As of October 26th, the popular sandstone rock formation known as the Uluru will be off-limits to tourists after a climbing ban was enforced. This follows a decades-long dispute between the aboriginal people, the Anangu, and the Australian government.

Located in central Australia, the Uluru has long since been a sacred site for the Anangu people, but non-indigenous people began visiting the area during the 1940s. In 1985, the land title for the site was returned to the Anangu people but as part of the agreement, it was leased to the federal government to be jointly managed as a national park for 99 years.

The indigenous community do not climb the Uluru due to its spiritual significance and have equally tried to discourage tourists from climbing. A visitors guide reads: “We, the traditional Anangu owners, have this to say: Uluru is sacred in our culture, a place of great knowledge. Under our traditional law, climbing is not permitted. This is our home. Please don’t climb.”

However, that doesn’t stop the thousands of visitors who still visit every year. After becoming a UNESCO World Heritage Site, annual visitor numbers grew up to 400,000 in the year 2000. Since the ban was announced, there has been a surge in tourists with 10,000 extra visitors on average in the last six months.

Today, hundreds from Australia and beyond gather at the site, eager to hike up the rock one final time, but many are not so eager to welcome the final pilgrimage. An indigenous academic, Marcia Langton took to Twitter to express her outrage: “A curse will fall on all of them. They will remember how they defiled this sacred place until they die, and history will record their contempt for aboriginal culture.”

Similarly, on Thursday, the Minister for Indigenous Australians Ken Wyatt expressed his disapproval: “I understand people want to put the climb on their bucket list but it would the equivalent to having a rush of people climbing over the Australian War Memorial. Our sacred objects are absolutely important in the story and history of our people.”

Why is it Closing?

The Uluru-Kata Tjuta National Park, home to both the Uluru and the Kata Tjuta, voted unanimously in 2017 to enforce a climbing ban. Alongside spiritual reasons, there was also an environmental concern due to tourists leaving plastic bottles and the overall impact of tourism on the site.

The safety of climbers has also been called into question with over thirty people dead and countless others injured in recent years.
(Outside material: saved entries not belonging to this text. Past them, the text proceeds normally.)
DFT results

In4GaAsSb4 (space group Imm2), at 6 GPa by PET-OMat-S (machine-learned potential) (remark: without LO-TO splitting) → highest zone-center phonon 225 cm⁻¹
ScLuYb6O2 (space group Fm-3m) by DFT (r2SCAN) (remark: doubtful; without LO-TO splitting) → highest zone-center phonon 227 cm⁻¹
Zn2SSe (space group P3m1) by DFT (PBEsol) (remark: without LO-TO splitting) → highest zone-center phonon 302 cm⁻¹
W2GaC (space group R3m), -1.2% biaxial strain in the (0001) plane by DFT (r2SCAN) (remark: without LO-TO splitting) → highest zone-center phonon 699 cm⁻¹
NbTa2HfC4 (space group Pmm2) by PET-OMAD-S (machine-learned potential) (remark: without LO-TO splitting) → highest zone-center phonon 673 cm⁻¹
Ag3AsSe4 (space group P-43m) by hybrid DFT (HSE06) (remark: without LO-TO splitting) → highest zone-center phonon 265 cm⁻¹
PbCl4 (space group I-42m), at 3 GPa by sX-LDA (remark: without LO-TO splitting) → highest zone-center phonon 363 cm⁻¹
CuRuLaCa (space group Amm2) by vdW-DF-C09 (remark: without LO-TO splitting) → highest zone-center phonon 211 cm⁻¹
ordered InAs0.25P0.75 (space group Cm), on the lattice of In4SbP3 by SevenNet-0 (machine-learned potential) (remark: without LO-TO splitting) → highest zone-center phonon 268 cm⁻¹
ordered Cd0.5Zn0.5GeBi2 (space group I-4), -3% biaxial strain in the (001) plane by DFT (r2SCAN) (remark: without LO-TO splitting) → highest zone-center phonon 192 cm⁻¹
titanium diselenide (space group P21/c) by CHGNet 0.3.0 (machine-learned potential) (remark: without LO-TO splitting) → highest zone-center phonon 236 cm⁻¹
ε-indium sulfide by DFT (PBEsol) (remark: without LO-TO splitting) → highest zone-center phonon 334 cm⁻¹; vs experiment: In2S3 (beta, I41/amd): highest zone-centre phonon = 368 cm⁻¹ (300 K, Raman)
Ti7Au (space group P4/mmm) by GFN1-xTB (tight binding) (remark: without LO-TO splitting) → highest zone-center phonon 311 cm⁻¹
wurtzite magnesium selenide, -4.5% biaxial strain in the (10-10) plane by BLYP (remark: without LO-TO splitting) → highest zone-center phonon 291 cm⁻¹
MgTl2S4 (space group R-3m) by BEEF-vdW (remark: without LO-TO splitting) → highest zone-center phonon 335 cm⁻¹
ordered W0.5Mo0.5Pt2 (space group P4/mmm), +2.4% uniaxial strain along [001] by DFT (r2SCAN) (remark: without LO-TO splitting) → highest zone-center phonon 225 cm⁻¹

Computed values

r2SCAN run on tetragonal Cr5B2Si (I4/mcm, #140) finished: crystallographic density Dx = 6.467 g/cm^3, average distance from each atom to its closest neighbor = 2.111 Å, a = 5.553 Å, lattice parameter c = 10.31 Å, average distance from the Cr site to its first coordination shell = 2.305 Å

From high temperatures to rough winds, it’s not uncommon for the site to be closed due to the risk of physical danger. Controversial incidents have also plagued the site, including nudity, urinating, defecating, golfing and even a striptease, rekindling the Anangu’s fight to reclaim their land.

October 26th will mark the 34th anniversary of the conferral of land rights to the Anangu. For over 30,000 years indigenous people have lived in the area around the Uluru, yet they’ve had to continuously fight for its protection and its right to be respected for its immense spiritual and ancestral significance. This ban is a win for the Anangu people, but a clear indication that Australia still has a long way to go in understanding its aboriginal population.